Now it seems wrong-headed to, on the one hand, excoriate Trump for his predatory history toward women and then, with equal measure, denounce Pence’s well-intended (if misguided) efforts to avoid such harmful indiscretions. It smacks of the uncharitable point-scoring currently undermining our civil society. Better to constructively invite Pence (and others like him) into a more refined picture of what it means to wholly do well; something I grieve that our nation has lost its nerve to carry out.
But our society is so brutal to women at every turn, is it not? (As husband and father of two daughters, I’m aghast.) Our president is an unquestionable misogynist and serial philanderer. Mainstream media portrays crushingly inhumane body standards to women and simultaneously reduces them to objects—brand-enhancing sexualized eye-candy! Aspiration in women is frequently deemed unseemly, and they must endure the pernicious labels of shrill, stiff, severe or worse! The playing field is tragicomically slanted, and the deserts of full-orbed humanness oftentimes dangled just beyond reach. But the ground to be gained is with the well-meaning, and both men and women need to be offered pathways toward something better. Angers and fears are both understandable, but, left unchecked, they will only stand as roadblocks. Neither salvo nor the bunker allow for terms of accord.

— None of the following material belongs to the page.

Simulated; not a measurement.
{"formula": "CsGeB3O7", "space_group": "Pna2_1", "property": "relaxed structure and ground state", "method": {"name": "LDA", "program": "dft", "in_general": "The crystal is relaxed with density functional theory in a plane-wave PAW code, using LDA, the local density approximation, with spin. DFT starts from a learned potential's guess (PET-MAD or PET-OMat) where that lies near the starting structure, and from the starting structure too where the guess goes far. A few collinear magnetic orders are tried wherever a moment survives, and the relaxation keeps the starting symmetry unless such an order lowers it. All this is at 0 K, for perfectly ordered crystals, without zero-point energy, spin–orbit coupling, a Hubbard U or long-range dispersion forces.", "caveats": ["Its PAW files were made for PBE, and in tests two programs' LDA formation energies typically differed by 0.01 eV per atom, and by 0.02 in oxides."]}, "structure": {"cell": {"a": 9.413, "b": 9.487, "c": 6.955}, "sites": [["Cs", "4a", -0.0019, 0.172, 0], ["Ge", "4a", 0.234, 0.3937, 0.4852], ["B", "4a", 0.0316, 0.7229, 0.9487], ["B", "4a", 0.1485, 0.5697, 0.191], ["B", "4a", 0.174, 0.5117, 0.8603], ["O", "4a", 0.0645, 0.679, 0.1446], ["O", "4a", 0.0868, 0.6177, 0.8102], ["O", "4a", 0.0943, 0.8605, 0.9101], ["O", "4a", 0.1203, 0.2584, 0.4236], ["O", "4a", 0.1847, 0.5553, 0.3807], ["O", "4a", 0.2011, 0.4799, 0.0525], ["O", "4a", 0.242, 0.4244, 0.7342]], "relaxed_in": "LDA", "starting_structure": "a measured one from the Crystallography Open Database", "before_relaxation": {"space_group": "Pna2_1", "cell": {"a": 9.542, "b": 9.823, "c": 7.009}, "sites": [["Cs", "4a", 0.0035, 0.173, 0], ["Ge", "4a", 0.2301, 0.3904, 0.4883], ["B", "4a", 0.0394, 0.7178, 0.9548], ["B", "4a", 0.1524, 0.5646, 0.1914], ["B", "4a", 0.1749, 0.5109, 0.8611], ["O", "4a", 0.0742, 0.6744, 0.1482], ["O", "4a", 0.0919, 0.6163, 0.8131], ["O", "4a", 0.1014, 0.8522, 0.9145], ["O", "4a", 0.1125, 0.2635, 0.432], ["O", "4a", 0.1875, 0.5469, 0.3796], ["O", "4a", 0.2008, 0.4781, 0.0514], ["O", "4a", 0.2386, 0.4247, 0.7342]]}}, "values": {"volume_Å3_per_atom": 12.94, "density_g_per_cm3": 3.74, "formation_energy_eV_per_atom": -2.52, "band_gap_eV": 4.88, "least_direct_gap_eV": 4.88, "magnetic_order": "none"}, "measured": ["Measured at an unlisted temperature: a = 9.542 Å, b = 9.823 Å and c = 7.009 Å (Kong et al., Inorganic Chemistry, 2008; COD 4306484). The relaxed volume is 5.5% smaller. In the measured cell, the relaxed fractional coordinates put every atom within 0.11 Å of its measured place."], "notes_on_the_results": {"notes": ["Relaxed CsGeB₃O₇: space group Pna2_1, 48 atoms in the primitive cell, 12.94 Å³ per atom, 3.74 g/cm³", "Neighbours: Cs has 12 O at 2.91 to 3.80 Å and 1 Ge at 3.65 Å [3 more O at 4.21 to 4.27 Å]. Ge has 4 O (2 at 1.73 and 2 at 1.76 Å) [GeO₄ tetrahedron, angles 106 to 113°]. B1 has 4 O (1 at 1.45, 2 at 1.46 and 1 at 1.48 Å). B2 and B3 have 3 O at 1.34 to 1.39 Å. O1 and O2 have 2 B at 1.34 to 1.48 Å (123 to 125° apart) and 1 Cs at 2.91 to 3.05 Å. O3 and O5 have 1 B at 1.37 to 1.46 Å, 1 Ge at 1.73 to 1.76 Å (B–O–Ge 119 to 123°) and 2 Cs at 3.00 to 3.29 Å. O4 has 1 B at 1.45 Å, 1 Ge at 1.73 Å (B–O–Ge 119°) and 1 Cs at 3.27 Å. O6 has 2 B at 1.38 and 1.39 Å (118° apart) and 2 Cs at 3.17 and 3.51 Å. O7 has 1 B at 1.37 Å, 1 Ge at 1.76 Å (B–O–Ge 135°) and 3 Cs (1 at 3.17, 1 at 3.76 and 1 at 3.80 Å). The shortest Cs–B distance is 3.29 Å.", "Formation energy: −2.520 eV per atom, from bcc Cs (space group Im-3m), Ge (space group Fd-3m), α-rhombohedral B (space group R-3m) and O₂ molecules.", "Magnetism: no moments survive from a start with parallel spins.", "Band gap (LDA): 4.88 eV, direct, at Γ."]}, "run_times": {"this_calculation": ["The learned potential PET-MAD, first guess at the structure, which DFT may not use (48 atoms): 22 s on 4 vCPUs (AMD EPYC).", "LDA single point (48 atoms, 16 k-points, spin-polarised): 2.7 min on 4 vCPUs (Intel Xeon).", "LDA single point (48 atoms, 72 k-points): 27 s on 16 vCPUs (AMD EPYC).", "LDA relaxation (48 atoms, 16 k-points, 8 steps): 26 s on 16 vCPUs (AMD EPYC).", "LDA single point with band energies (48 atoms, 16 k-points, bands at 54 k-points): 67 s on 16 vCPUs (AMD EPYC).", "LDA single point with band energies (48 atoms, 16 k-points, bands at 4 k-points): 1.7 min on 4 vCPUs (Intel Xeon).", "Together these used 51 vCPU-minutes."]}}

I’m uncomfortably conscious that what I’m describing above tends to be a luxury afforded to men in our society. (“Isn’t it nice that you were allowed to have such a meaningful process of self-discovery whilst we waited out in the cold!”) I get that.
As with most societal frictions, resolution is best localized; being worked out into manifold contexts.
So may I at least implore you Christian men shaping your environs from Christian impulses to localize this even further—into your interior realm? Examine your own thoughts, emotions, attitudes and behaviors toward women and pose, “Are these governed by dehumanizing fears or by a brave Christ-like love?” Incidentally, similar such self-evaluation can befit any male intent on doing better, regardless of motivation! (Hint: involve some women in this exercise! Most well-meaning enterprises falter at this point.)
What you do with your answers is undoubtedly up to you. But doing nothing is not a viable choice, for we are always doing something—even especially in what we leave undone.
To quote the historian Howard Zinn, “You can’t be neutral on a moving train.”
Come to think of it, trains themselves lumber rigidly down predetermined tracks. What if we disembarked our trains altogether in order to travel awhile alongside one another by foot, just as Jesus did? Sometimes it’s best to be nimble!